The Last Gospel, taken from the Prologue of the Gospel of John, includes these words (Jn 1:6–8):
Fuit homo missus a Deo, cui nomen erat Ioánnes. Hic venit in testimónium, ut testimónium perhibéret de lúmine, ut omnes créderent per illum. Non erat ille lux, sed ut testimónium perhibéret de lúmine.
(There was a man sent from God, whose name was John. This man came for a witness, to testify concerning the Light, that all might believe through Him. He was not the Light, but he was to testify concerning the Light.)

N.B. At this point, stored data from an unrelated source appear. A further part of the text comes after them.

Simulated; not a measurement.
{"formula": "K2RuF8", "space_group": "C2/m", "property": "altermagnetism and spin splitting", "method": {"name": "r²SCAN", "program": "dft", "known_error": "Its classing of a given order agreed with a second analysis for all 137 antiferromagnets in our tests, so it is as sure as the calculated order and structure."}, "notes": ["The remaining notes are on the crystal's structure and ground state.", "r²SCAN can choose the wrong magnetic order, or give one to a crystal that really has none."], "caution": "The crystal's structure or ground state is in some doubt; see the notes after the results.", "structure": {"cell": {"a": 10.968, "b": 7.963, "c": 4.898, "beta": 113.78}, "sites": [["K", "4i", 0.3297, 0, 0.6931], ["Ru", "2a", 0, 0, 0], ["F", "4i", 0.1063, 0, 0.7855], ["F", "4i", 0.4301, 0, 0.2941], ["F", "8j", 0.1112, 0.165, 0.2495]], "relaxed_in": "r²SCAN", "starting_structure": "a calculated one from the Alexandria database"}, "values": {"is_altermagnet": false, "largest_spin_moment_within_a_sphere_μB": 1.61}, "ground_state": {"method": "r²SCAN", "program": "dft", "energy_above_hull_meV_per_atom": 31, "magnetic_order": "antiferromagnetic"}, "notes_on_the_results": {"notes": ["In the calculated order, spins are opposed in all of the Ru–Ru pairs at 4.90 Å and in half at 6.78 Å. The real crystal's pattern can be another.", "It isn't an altermagnet, since a translation takes one spin's atoms to the other's, which makes the two spins' bands the same at every k-point. None of the orders that were searched is one.", "The remaining notes are on the crystal's structure and ground state.", "Without a U, the gap in r²SCAN of a compound with moments on an open d shell can be several times too narrow.", "The ground state leaves out spin–orbit coupling, which is strong on Ru, and can change or remove the moments, and with them the order and any gap."]}}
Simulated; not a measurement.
{"formula": "BaBiTe2F", "space_group": "P4/nmm", "property": "spin–orbit splittings at the band edges", "method": {"name": "r²SCAN with spin–orbit coupling", "program": "dft", "known_error": "In our tests on 11 semiconductors with no atom heavier than tellurium, r²SCAN's split-off energies were typically 5% under the measured ones (in Carrier and Wei, arXiv:cond-mat/0403409), while its gaps are usually too narrow, and its spin splittings have had only one test against measurement (Sakano et al., arXiv:1205.3005)."}, "notes": ["The bands, and so the gap, were made self-consistent with spin–orbit coupling, with no atom moved.", "The crystal has an inversion, which with time reversal keeps every level twofold, so no band's spins are split.", "Coordinates of k are in the reciprocal axes of the conventional cell.", "The remaining notes are on the crystal's structure and ground state.", "The ground state's two gaps alone don't show whether spin–orbit coupling has inverted the bands.", "Without spin–orbit coupling, the gap in r²SCAN+rVV10 of a compound of Pb, Bi or Po can be far wider than the real one, as it is in PbTe and Bi₂Te₃.", "With spin–orbit coupling a gap in r²SCAN+rVV10 is usually too narrow, unless the bands are inverted, so it needn't be nearer the real one than the gap without."], "caution": "Some of these results are doubtful; see the notes after them.", "values": {"r²SCAN_gap_without_the_coupling_eV": 0.65, "r²SCAN_gap_with_the_coupling_eV": 0.08, "valence_top_at": "Γ", "conduction_bottom_at": "near k = (0.46, 0, 0)", "valence_spin_splitting_meV": 0, "valence_spin_splitting_coefficient_α_eV_Å": 0, "conduction_spin_splitting_meV": 0, "conduction_spin_splitting_coefficient_α_eV_Å": 0}, "structure": {"origin_choice": 2, "cell": {"a": 4.461, "c": 15.795}, "sites": [["Ba", "2c", 0.25, 0.25, 0.0919], ["Bi", "2c", 0.25, 0.25, 0.628], ["Te", "2c", 0.25, 0.25, 0.4026], ["Te", "2c", 0.25, 0.25, 0.8075], ["F", "2a", 0.75, 0.25, 0]], "relaxed_in": "r²SCAN+rVV10", "starting_structure": "a calculated one from the Alexandria database"}, "ground_state": {"method": "r²SCAN+rVV10", "program": "dft", "energy_above_hull_meV_per_atom": 43, "magnetic_order": "none"}, "notes_on_the_results": {"notes": ["In so narrow a gap the coupling may have inverted the bands, which this calculation doesn't check.", "Without the coupling, neither edge is a threefold level that lies clear of the other bands, so no split-off energy is given."]}, "run_times": {"this_property": ["r²SCAN single point, 2 runs (10 atoms): 8 s (32 k-points) and 14 s (144 k-points) on 4 vCPUs (AMD EPYC).", "r²SCAN single point with band energies, 4 runs (10 atoms, 72 k-points): from 13 s (bands at 31 k-points) to 29 s (bands at 62 k-points) on 4 vCPUs (AMD EPYC), summing to 72 s.", "r²SCAN+SOC single point with band energies (10 atoms, 50 k-points, with a search for the band edges over many further k-points): 17 s on 16 vCPUs (AMD EPYC).", "Together these used 11 vCPU-minutes."]}}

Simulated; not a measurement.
{"formula": "La6SbAs3S2", "space_group": "C2/m", "property": "Bader charges", "method": {"name": "r²SCAN+rVV10, with Bader's analysis of the density", "program": "our DFT code", "known_error": "In our tests on over 100 crystals, our DFT code's and VASP's mean charges of an element differed by 0.01 e in the median, and by about 0.3 e at most, in perchlorates, where our DFT code's match a calculation with all the electrons."}, "notes": ["Sites are numbered by element in the order of the structure's list, and are given only where an element's atoms differ by 0.05 e or more.", "A Bader charge is not an oxidation state: in a salt it's usually smaller, and in an alloy it also counts how the atoms share the space.", "Our own script averages the atoms' charges, and gives any maximum of the density on a bond between two like atoms of a non-metal or metalloid to those atoms.", "Electrons between the atoms, as in an electride, count as an atom's unless the density has a maximum there.", "The values leave out spin–orbit coupling."], "values": {"mean_charges_e": {"La": 1.63, "Sb": -1.6, "As": -1.75, "S": -1.48}, "charges_of_unlike_sites_e": {"La1": 1.68, "La2": 1.64, "La3": 1.59}, "mean_basin_volumes_Å3": {"La": 23.2, "Sb": 40.7, "As": 35.0, "S": 31.3}}, "structure": {"cell": {"a": 18.923, "b": 4.343, "c": 8.696, "beta": 103.38}, "sites": [["La", "4i", 0.1667, 0, 0.5832], ["La", "4i", 0.1712, 0, 0.0855], ["La", "4i", 0.4986, 0, 0.7379], ["Sb", "2a", 0, 0, 0], ["As", "2c", 0, 0, 0.5], ["As", "4i", 0.3341, 0, 0.1698], ["S", "4i", 0.3305, 0, 0.6627]], "relaxed_in": "r²SCAN+rVV10", "starting_structure": "a calculated one from the Alexandria database"}, "ground_state": {"method": "r²SCAN+rVV10", "program": "our DFT code", "energy_above_hull_meV_per_atom": 28, "magnetic_order": "none"}, "run_times": {"this_property": ["Our DFT code, r²SCAN+rVV10 single point with Bader charges (12 atoms, 288 k-points): 31 s on 16 vCPUs (AMD EPYC)."]}}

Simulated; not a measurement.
{"formula": "LiAg2ScF6", "space_group": "P2_1/c", "property": "refractive index and optical absorption", "method": {"name": "r²SCAN by independent particles, moved to HSE06's gap, without excitons, local fields, phonons or spin–orbit coupling", "program": "dft", "known_error": "In our tests on 54 crystals with direct gaps over 1.2 eV, it missed the refractive index measured below the gap by 3% on average, while Abbe numbers were about a quarter too high, and absorption near the edge was often only half the measured."}, "notes": ["The onsets rest on HSE06's gap, which is too narrow in such halides, and leave out excitons, which lower a real edge and so take back part of that error. In our tests on five, that gap lay from 1.5 eV under the measured edge of absorption to 0.3 above it.", "The remaining notes are on the crystal's structure and ground state.", "r²SCAN puts Cu's and Ag's filled d levels too high, so such a compound's gap is typically 1 to 2 eV too narrow, and can close."], "caution": "Some of these results are doubtful; see the notes after them.", "structure": {"cell": {"a": 5.58, "b": 5.622, "c": 9.65, "beta": 125.07}, "sites": [["Li", "2a", 0, 0, 0], ["Ag", "4e", 0.2414, 0.0317, 0.7499], ["Sc", "2d", 0.5, 0, 0.5], ["F", "4e", 0.1757, 0.214, 0.4607], ["F", "4e", 0.2461, 0.7153, 0.4585], ["F", "4e", 0.3287, 0.0164, 0.2505]], "relaxed_in": "r²SCAN", "starting_structure": "a calculated one from the Alexandria database"}, "values": {"refractive_index_at_long_wavelengths": 1.62, "electronic_permittivity": 2.62, "refractive_index_at_589_nm": 1.63, "birefringence_at_long_wavelengths": 0.003, "birefringence_at_589_nm": 0.003, "abbe_number": 60, "onset_of_direct_absorption_at_1_per_μm_eV": 5.21, "onset_above_band_gap_eV": 0.74, "onset_of_direct_absorption_at_10_per_μm_eV": 7.03, "direct_absorption_at_589_nm_per_μm": 0, "efficiency_of_an_ideal_solar_cell_0.5_μm_thick_by_direct_absorption_percent": 0.0}, "ground_state": {"method": "r²SCAN", "program": "dft", "energy_above_hull_meV_per_atom": 5, "magnetic_order": "none"}, "notes_on_the_results": {"notes": ["Every transition is moved up by 1.52 eV, which makes the least direct gap 4.50 eV, as in HSE06. The band gap in HSE06 is 4.46 eV, and without phonons nothing is absorbed between the two.", "The transition across r²SCAN's least direct gap, at Γ, is forbidden or nearly so: its Kane energy 2|p|²/m is under 0.01 eV. The first transition at that point whose mean Kane energy is 1 eV or more lies 2.55 eV higher.", "Direct absorption that is under 1 per μm, but can still matter in a thick piece, begins at the least direct gap of 4.50 eV.", "Some polarisation reaches 1 per μm at 5.17 eV, and at 5.26 eV all of them do, a spread of 0.09 eV. The first polarisation lies at 11° from a and the last nearly perpendicular to the ab plane, 88° apart.", "Up to 11 eV, the mean ε₂, smoothed by 0.1 eV, has peaks of 1.3 at 7.2 eV and 2.8 at 10.3 eV.", "Spin–orbit coupling, which is left out, narrows the least direct gap by 0.15 eV, and may move the onsets by as much."]}, "run_times": {"this_property": ["HSE06 single point with band energies (20 atoms, 32 k-points, bands at 1 k-point): 35 s on 16 vCPUs (Intel Xeon).", "r²SCAN single point with independent-particle optics (20 atoms, 72 k-points, 36-point k-mesh for the optics, 160 bands, k·p interpolation between the k-points): 76 s on 4 vCPUs (Intel Xeon).", "r²SCAN single point with independent-particle optics (20 atoms, 72 k-points, 1 k-point for the optics, 41 empty bands): 33 s on 4 vCPUs (Intel Xeon).", "Together these used 17 vCPU-minutes."]}}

How sad it is to reflect on the fact that nowadays, at nearly all celebrations of the Novus Ordo, the name of St. John the Baptist, the greatest man born of woman, will not be mentioned even once. (The only time he’d be mentioned at all is if the Roman Canon were chosen ad libitum.) This is the kind of thing traditionalists have in mind when they speak of the different spiritualities of the old and new “forms” of the Mass. The devotional worldview of those brought up on the novel production of Paul VI is not the same as that of our predecessors in the Faith and of those who retain the traditional form of worship. Thank God, more and more Catholics are coming to see the immense value in reconnecting with their birthright: the lex orandi and lex credendi of the Roman Church of the ages.